Mike RobinsonMy son gave me Steven Pinker’s book Enlightenment Now: the Case for Reason, Science, Humanism, and Progress after he had heard him speak on a podcast about his 10th bestseller in 53 years of life as a public intellectual and Harvard professor of cognitive psychology. The gift is part of an ongoing effort to expand my boomer horizons, and expose me to contemporary critical analysis and thought.

Some of this much-appreciated effort stems from a growing millennial frustration with the perceived baby boomer legacy: staying way too long at the employment party (as in septuagenarian tenured professors refusing to retire); the preposterous final gift of Trumpism (with its attendant denial of climate change and any need for environmental regulation); and the vast swaths of economic disruption (with the concomitant gig economy, algorithmically determined values and surreptitious Facebook data mining).

Authoritarian populists like Steve Bannon, Michael Anton and President Donald Trump himself daily feed this fear and growing frenzy. And it gets the assistance of professors such as the University of Toronto’s Jordan Peterson and the members of the Claremont Institute, the academic home of Trumpism.

All this begs the question: Is the world going to hell?

Steven Pinker answers with a resounding: No!

In 75 classic graphs of time series data, Pinker tracks the global trends for longevity, health, prosperity, personal safety, global affluence, outbreaks of war, acquisition of knowledge and human happiness. He shows that all these trends are for the better. He demonstrates that since the Enlightenment, and the Renaissance of science, reason and humanism, humans have begun an upward trek to more of what we truly value, need and must maintain to thrive as a species. At the base of Pinker’s analysis is the core truth that knowledge makes us better people.

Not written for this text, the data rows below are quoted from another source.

Estimated by a model fitted to DFT

Q: What does ML-estimated r2SCAN+rVV10 give for CuGaS2(101) with a Nb4O5(100) overlayer (remark: this method failed a lab check: work of separation)?
A: The work of separation is 2.21 J/m².

Task: estimate the ML-estimated r2SCAN+rVV10 result for Ta2C(0001) with a ZrGe(010) overlayer.
Answer: work of separation 3.81 J/m²

Q: What does ML-estimated r2SCAN+rVV10 give for Re(0001) on Si-terminated A15-type V3Si(111) (remark: this method has passed no lab check, and failed one on pairs that react)?
A: The work of separation is 4.91 J/m².

Q: What does ML-estimated r2SCAN+rVV10 give for Bi(01-12) with an YRh2(110) overlayer?
A: The work of separation is 2.45 J/m².

Q: What does ML-estimated r2SCAN+rVV10 give for Fm-3m ScB12(110) on Pn-3m Cu2O(110) (remark: this method failed a lab check: work of separation)?
A: The work of separation is 2.57 J/m².

Q: What does ML-estimated r2SCAN+rVV10 give for Yb(111) with a TaC(100) overlayer?
A: The work of separation is 2.24 J/m².

Q: What does ML-estimated r2SCAN+rVV10 give for P-62m TaN(10-11) on Im-3m Nb(110)?
A: The work of separation is 4.15 J/m².

Task: estimate the ML-estimated r2SCAN+rVV10 result for HfC(100) with an YAg(100) overlayer.
Answer: work of separation 2.45 J/m²

Q: What does ML-estimated r2SCAN+rVV10 give for Ti3Al(0001) with a Rh2P(110) overlayer?
A: The work of separation is 4.33 J/m².

Task: estimate the ML-estimated r2SCAN+rVV10 result for MgSe2(110) with a ZrB2(10-11) overlayer (remark: this method failed a lab check: work of separation).
Answer: work of separation 1.95 J/m²

Q: What does ML-estimated r2SCAN+rVV10 give for Mo5Ge3(101) with a WC(11-20) overlayer?
A: The work of separation is 5.17 J/m².

Task: estimate the ML-estimated r2SCAN+rVV10 result for I4/mmm TiAl3(112) on I4/mmm Mn2Au(001).
Answer: work of separation 3.02 J/m²

Task: estimate the ML-estimated r2SCAN+rVV10 result for K(100) with a NbB2(0001) overlayer.
Answer: work of separation 1.46 J/m²

Q: What does ML-estimated r2SCAN+rVV10 give for CdAs2O6(10-10) with a Nb5Se4(110) overlayer (remark: this method failed a lab check: work of separation)?
A: The work of separation is 1.88 J/m².

Task: estimate the ML-estimated r2SCAN+rVV10 result for PbSe(100) with a NbAu2(10-11) overlayer (remark: this method failed a lab check: work of separation).
Answer: work of separation 1.45 J/m²

Q: What does ML-estimated r2SCAN+rVV10 give for Pm-3m TbHg(100) on Pm-3m SrZrO3(100) (remark: this method failed a lab check: work of separation)?
A: The work of separation is 1.68 J/m².

Task: estimate the ML-estimated r2SCAN+rVV10 result for Ta3B2(110) with a Cr3Si(100) overlayer.
Answer: work of separation 5.17 J/m²

Q: What does ML-estimated r2SCAN+rVV10 give for Ni3Si(111) with a TaIr3(111) overlayer?
A: The work of separation is 4.76 J/m².

Q: What does ML-estimated r2SCAN+rVV10 give for B13C2(01-15) with a ThTe(110) overlayer?
A: The work of separation is 3.05 J/m².

Q: What does ML-estimated r2SCAN+rVV10 give for Pnma Ni2Si(001) on Pca21 HfO2(210) (remark: this method failed a lab check: work of separation)?
A: The work of separation is 1.75 J/m².

Task: estimate the ML-estimated r2SCAN+rVV10 result for ZrB12(111) with an YPt2(111) overlayer.
Answer: work of separation 4.75 J/m²

Task: estimate the ML-estimated r2SCAN+rVV10 result for CaIr2P2(10-10) with a Ti5Si4(101) overlayer (remark: this method failed a lab check: work of separation).
Answer: work of separation 2.62 J/m²

Task: estimate the ML-estimated r2SCAN+rVV10 result for Pm-3m Ba3SnO(110) on Fd-3m YIr2(110).
Answer: work of separation 1.87 J/m²

Q: What does ML-estimated r2SCAN+rVV10 give for Cu(111) on TiAl-terminated antiperovskite-type Ti3AlC(001) (remark: this method has passed no lab check, and failed one on pairs that react)?
A: The work of separation is 3.07 J/m².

Estimated by a model fitted to DFT

Crystal & Case & Theory & Pairing energy for (Li_{Hf}–Si_{Hf})[+] from Li_{Hf}[+] + Si_{Hf}[0] (positive = bound) [eV] \\
\hline
monoclinic HfO2 & Si_{Hf}–Li_{Hf} complex & surrogate DFT-HSE06 & 1.28 \\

Machine-learning estimates, not calculations

o-hafnium oxide (Pca21, No. 29), nearest-neighbor K_Hf–Nb_Hf pair by ML-DFT-HSE06 => pairing energy (neutral pair from neutral constituents, energy cost of separating the pair) 3.37 eV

Arrayed against this scientific analysis and data display are the prophets of doom. Pinker deals with them and their influence with academic dispatch. His broad vocabulary is with us on every page. The authoritarian populists are recursive, recondite and collectively display recrudescence. He posits that the German philologist Friedrich Nietzsche (1844 to 1900) is their deserved philosophical mentor.

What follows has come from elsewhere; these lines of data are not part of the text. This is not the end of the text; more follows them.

Surrogate-model predictions

We ran estimated HSE06 on substitutional Nb on the Zr sublattice paired with W replacing a Zr atom in monoclinic ZrO2 [P21/c] and found that its binding energy (positive if they attract) (Nb_Zr(-1) + W_Zr(0) → Nb_Zr–W_Zr(-1)) is 0.1 eV.

When one Cl atom in place of a host Te atom with an interstitial Fe atom as its nearest neighbour in zinc-blende CdTe [F-43m] is calculated with estimated HSE06, the E_B (neutral) is 0.24 eV.

We ran surrogate HSE06 on a complex of the Na_Hf substitutional defect and a vacancy left by a missing Hf atom at nearest-neighbour separation in polar orthorhombic HfO2 and found that its fixed-charge binding energy for Na_Hf(0) + v_Hf(0) → Na_Hf–v_Hf(0) is 1.53 eV.

We ran ML-estimated HSE06 on Ba on the In sublattice and Ti substituting for Ga on neighbouring sites in crystalline InGaZnO4, with Ga and Zn ordered in rows and found that its binding energy (positive if they attract) (Fermi level at the valence band's top) is -0.04 eV.

When an extra, interstitial O atom beside Si at an O site in Hf0.5Zr0.5O2 in hafnia's polar orthorhombic form, with Hf and Zr in alternate (001) planes is calculated with ML-predicted HSE06, the reaction energy gain for Si_O(+4) + O_i(-2) → Si_O–O_i(+2) is 3.53 eV.

When the As_O-P_Sn pair in rutile SnO2 is calculated with estimated HSE06, the fixed-charge binding energy for As_O(+3) + P_Sn(+1) → As_O–P_Sn(+4) is 0.6 eV.

When Hf on Ga's site next to Hf on Ga's site in wurtzite GaN is calculated with ML-estimated HSE06, the binding energy (attraction positive) for Hf_Ga(+1) + Hf_Ga(+1) → Hf_Ga–Hf_Ga(+2) is -0.37 eV.

When Mn on In's site next to S on P's site in zinc-blende InP is calculated with estimated HSE06, the energy lowering upon pairing, Mn_In(-1) + S_P(+1) → Mn_In–S_P(0) is 0.61 eV.

When a nearest-neighbor pair of a nickel interstitial and an oxygen vacancy in fluorite CeO2 is calculated with ML-estimated HSE06, the binding energy (positive if they attract) (v_O(+2) + Ni_i(0) → v_O–Ni_i(+2)) is 0.79 eV.

When an extra N atom between lattice sites next to W occupying one Al site in alpha-Al2O3 [R-3c] is calculated with ML-estimated HSE06, the binding energy (positive if they attract) (Fermi level at the valence band's top) is -2.43 eV.

When the nearest-neighbour pair of the C_O substitutional defect and the Mo-on-Ga substitution in β-Ga2O3 is calculated with estimated HSE06, the binding energy (positive if they attract) (C_O(-1) + Mo_Ga(0) → C_O–Mo_Ga(-1)) is 1.1 eV.

When the Ag_Si-Te_Si complex in diamond cubic Si [Fd-3m] is calculated with surrogate HSE06, the defect-pair binding energy for Ag_Si(0) + Te_Si(+1) → Ag_Si–Te_Si(+1) is 1.68 eV.

When B on Y's site next to F on O's site in cubic Y2O3 is calculated with surrogate HSE06, the stabilization energy of the pair in B_Y(-2) + F_O(-1) → B_Y–F_O(-3) is 0.74 eV.

When Nb replacing an Al atom beside a C_Al substitution in wurtzite AlN [P63mc] is calculated with ML-estimated HSE06, the neutral complex dissociation energy is 1.88 eV.

When the Mg_Si-Y_Hf pair in HfSiO4 [I41/amd] is calculated with ML-estimated HSE06, the energy gain upon Mg_Si(-2) + Y_Hf(-1) → Mg_Si–Y_Hf(-3) is -0.79 eV.

When a nearest-neighbor pair of tungsten in place of one carbon atom and aluminum substituting for carbon in C [Fd-3m] is calculated with ML-estimated HSE06, the binding energy for Al_C(-1) + W_C(+1) → Al_C–W_C(0) is 1.27 eV.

Note: every value here is a machine-learned estimate of the named method's result; none was calculated or measured. Some random noise has been added.

The ML-predicted r2SCAN functional places the work of adhesion (energy per area to part the interface into relaxed surfaces, leaving the impurity where the energy is lower) for Ir (111) in contact with RuO2 (101) across an interface containing 10.3 Al atoms per square nanometre (remark: not checked against measurements) at about 3.6 J m⁻².
Method: ML-predicted r2SCAN+rVV10; property: work of separation (relaxed, with the impurity staying on whichever surface gives the lower energy); structure: the Ir (111)/OsB2 (210) interface with 1.4e15 H atoms per square centimetre (remark: this method has passed no lab check, and failed one on pairs that react); value: about 2.41 J m⁻².
The relaxed separation energy per unit area for CoAl (110)/WSi-ended W5Si3 (110) with S at a dose of 3.0e14 cm^-2 between film and substrate (remark: not checked against measurements), according to ML-predicted r2SCAN, is about 2.41 J m⁻².
For the association energy (neutral pair from neutral constituents, positive means attraction) for the C interstitial next to Na on a lattice site in Ge, the ML-predicted HSE06 value is about 2.69 eV.
At the ML-predicted HSE06 level, the pair binding energy (positive means attraction) for neutral pair from neutral constituents for the Ni–Fe complex (Ni$_{\mathrm{i}}$–Fe$_{\mathrm{Si}}$) in diamond cubic Si (Fd-3m, #227) is about 1.15 eV.

Approximate values: calculated results with some random noise added.

Entry for Si in Rh at 700 K: approximate r2SCAN meta-GGA free energy change per solute atom on segregation from the bulk to grain boundaries = about -0.51 eV.
For the VBO (film relative to the substrate) of the I4_1/amd YVO4(100)/Fm-3m HfO2(111) heterointerface, approximate r2SCAN+rVV10 with HSE06 band edges yields about -0.07 eV.
Our approximate r2SCAN meta-GGA estimate of the upper-bound migration barrier for 3D percolation for migration of the Sn interstitial in polar orthorhombic HfO2 (neutral charge state) is about 2.20 eV.
Checked the approximate HSE06 hybrid DFT 3D migration barrier for migration of the H interstitial in bixbyite O3Sc2 (1+ charge state) and got about 1.10 eV.
If you need the CBO (top layer relative to the bottom layer) for PbFI/In2Se3-down bilayer, approximate r2SCAN+rVV10 with HSE06 band edges gives 0.0 eV.
Within approximate r2SCAN (VASP, on a learned potential's structure, cutoff ev: 450, mesh ang: 32), the segregation energy normalized by the number of defects for Cu Σ5(310) GB (C_i at site 1, O_Cu at the expanded site, Cu vacancy at the compressed site) comes to -1.05 eV.
Modelling Tl in Pd at 400 K with approximate r2SCAN meta-GGA, one finds that the most negative segregation energy is -0.5 eV.
Evaluating the shift in the Schottky barrier for electrons for sample 4 of silicon contacted by amorphous Hf0.50Si0.50 with the Si atom at site 4 of plane 2 (adjacent to 1 Hf and 4 Si) replaced by In with approximate HSE06 + spin-orbit coupling gives about 0.32 eV.
Our approximate r2SCAN with HSE06 band edges estimate of the p-type Schottky barrier for a VPt3 contact on β-Ga2O3(001) (remark: this method failed its lab check) is 3.1 eV.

“Nietzsche argued that it’s good to be a callous, egotistic, megalomaniacal sociopath,” he writes. “Not good for everyone, of course, but that doesn’t matter: the lives of the mass of humanity (the ‘botched and bungled,’ the ‘chattering dwarves,’ the ‘flee beetles’) count for nothing.”

From Pinker’s perspective, once you’ve arrayed the trend data for positive human achievement, the need to Make America Great Again, to rail against the benefits of immigration and to spin alt-right homilies should be exposed for what it is – a deification of selfishness, the mythic heroic capitalist and the fascist agenda. In short, it’s anti-democratic and vulgar.

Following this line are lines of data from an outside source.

These calculated values have been blurred a little, so none is exact.

Note that the approximate r2SCAN rigid work of separation for a film of CoTl on amorphous HfO2 (remark: a learned potential made the glass) is about 0.78 J/m2.
The rigid work of separation obtained with approximate r2SCAN for a film of AgPb on amorphous Al2O3 (remark: a learned potential made the glass) is 0.30 J/m2.
The table lists the approximate r2SCAN rigid work of separation for a film of Al3Ir on amorphous Al2O3 (remark: a learned potential made the glass) as 1.5 J/m2.
We consider monolayer MoSe2 on Nb2CS2, for which the approximate r2SCAN+rVV10 unrelaxed W_sep is 0.05 J/m2.
Approximate r2SCAN+rVV10 puts the unrelaxed W_sep for the Rh (100)–1L-SnS interface (remark: the sheet didn't stay whole) at about 2.38 J/m2.
The entry for Cd3Lu on amorphous HfO2 (remark: a learned potential made the glass) records the approximate r2SCAN rigid work of separation as 1.58 J/m2.
The predicted unrelaxed W_sep for the Ir (100)–1L-SnO interface, using approximate r2SCAN+rVV10, is 2.12 J/m2.
Q: What is the approximate r2SCAN+rVV10 unrelaxed W_sep for the TaS2–1L-Bi2Se3 interface? A: about 0.1 J/m2.
We report the approximate r2SCAN+rVV10 unrelaxed W_sep for the Ti3C2Cl2–1L-SnO interface as 0.21 J/m2.
[approximate r2SCAN+rVV10] The unrelaxed W_sep for the W (110)–1L-ZrS3 interface (remark: the sheet didn't stay whole) is about 4.63 J/m2.
For a system consisting of monolayer Bi2Se3 on WSi2(110) (remark: the sheet didn't stay whole), the approximate r2SCAN+rVV10 unrelaxed W_sep is 1.3 J/m2.
Density functional theory with approximate r2SCAN puts the rigid work of separation for crystalline TaTiN2 on amorphous Al2O3 with 4.5 O/nm² between them (remark: a learned potential made the glass) at 3.94 J/m2.
[approximate r2SCAN+rVV10] The unrelaxed W_sep for the Ti (10-11)–1L-phosphorene interface (remark: the sheet didn't stay whole) is 6.44 J/m2.
Our approximate r2SCAN estimate of the rigid work of separation for a film of PbSi3 on amorphous Al2O3 (remark: a learned potential made the glass) is about 0.9 J/m2.

Estimated by a model fitted to DFT

Task: estimate the ML-predicted HSE06 result for one Mn atom in an interstitial position with the Mg_Si substitutional defect as its nearest neighbour in 4H-SiC [P63mc].
Answer: binding energy (positive if they attract) (Fermi level at mid-gap) 2.3 eV

Task: estimate the ML-HSE06 result for the Mn_Al-Fe_i complex in wurtzite AlN [P63mc] (remark: shallow levels aren't counted).
Answer: transition level above valence band (0/-1) 4.26 eV

Q: What does ML-HSE06 give for Re on Al's site next to Y on Al's site in α-Al2O3 [R-3c]?
A: The binding energy (positive if they attract) (Re_Al(-2) + Y_Al(0) + e⁻ → Re_Al–Y_Al(-3)) is 0.69 eV.

Q: What does ML-estimated r2SCAN give for Se_N with a neighbouring V_N with charge 0 in wurtzite GaN?
A: The migration barrier is 4.54 eV.

Q: What does ML-HSE06 give for Sb occupying one Si site as a nearest neighbour of interstitial Li in silicon?
A: The reaction energy gain for Sb_Si(+1) + Li_i(+1) + 2 e⁻ → Sb_Si–Li_i(0) is -0.1 eV.

Task: estimate the estimated HSE06 result for the nearest-neighbour configuration of the Mg-on-Hf substitution and As substituting for O in polar orthorhombic HfO2.
Answer: binding energy of the neutral pair 4.08 eV

Q: What does ML-predicted HSE06 give for substitutional La on the Zr sublattice next to Zn at a Zr site in HfZrO4 [Pc] (an ordered alloy)?
A: The defect-pair binding energy for La_Zr(-1) + Zn_Zr(-2) → La_Zr–Zn_Zr(-3) is -0.03 eV.

Q: What does estimated HSE06 give for a Ga_O substitution paired with a Zr_Y substitution in bixbyite Y2O3 (remark: shallow levels aren't counted)?
A: The ε(+6/+4) − E_V is 1.52 eV.

Task: estimate the ML-r2SCAN result for the Re_Zr-V_Zr pair in rock-salt ZrN.
Answer: migration energy 3.9 eV

Task: estimate the ML-predicted HSE06 result for scandium at a gallium site beside lithium substituting for gallium in monoclinic Ga2O3.
Answer: energy released by the reaction Li_Ga(-1) + Sc_Ga(0) → Li_Ga–Sc_Ga(-1) 0.14 eV

Q: What does estimated HSE06 give for interstitial Ni and Li substituting for B on neighbouring sites in cubic BN?
A: The complex binding energy with E_F at the conduction band's bottom is 0.59 eV.

Q: What does surrogate HSE06 give for a vacancy of Ge next to interstitial Be in SiGe, ordered as zinc blende (the real alloy is random)?
A: The binding energy (positive if they attract) (v_Ge(0) + Be_i(0) → v_Ge–Be_i(0)) is 2.31 eV.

Pinker’s data show that ultimately the authoritarian populists will time themselves out, as their age is working against them. They’re overwhelmingly boomers, Caucasian, poorly educated and mostly rural. Many are openly racist. They’re given to reasoning by anecdote, magical thinking, attributing causality to correlation, and verifying facts against ideology. They’re the segment of the population that has most definitively missed the Enlightenment boat.

In the cause of keeping our Enlightenment traditions and weathering the current anti-reason storms, Pinker argues that we need to remember that “not every problem is a Crisis, Plague, Epidemic, or Existential Threat.”

We need to remember that problems occur, are a normal part of achieving progress, and by their solution we advance as a society. Situated in the scientific now, he would have us consider the rational track of our past in constructing a realistic path to our humanistic future.

If there’s a weakness to this book, it’s that it relies on a form of analysis that stresses – human nature being a constant – that past performance is a good predictor of future performance. In essence, by continuing to embrace Enlightenment values, we will continue to flourish as a species. This in a world where accumulating data, chiefly environmental, indicates trends beyond our control.

For the positive outcomes he charts to characterize our future – one already bedevilled by climate change and rapid, technology-induced economic disruption – certain human behaviours have to be rapidly reigned in.

Meanwhile, the accumulated atmospheric heating consequences of combusting carbon since the Industrial Revolution are already baked in.

The big question: Can we rein in what we baked in before it’s too late?

Troy Media columnist Mike Robinson has been CEO of three Canadian NGOs: the Arctic Institute of North America, the Glenbow Museum and the Bill Reid Gallery.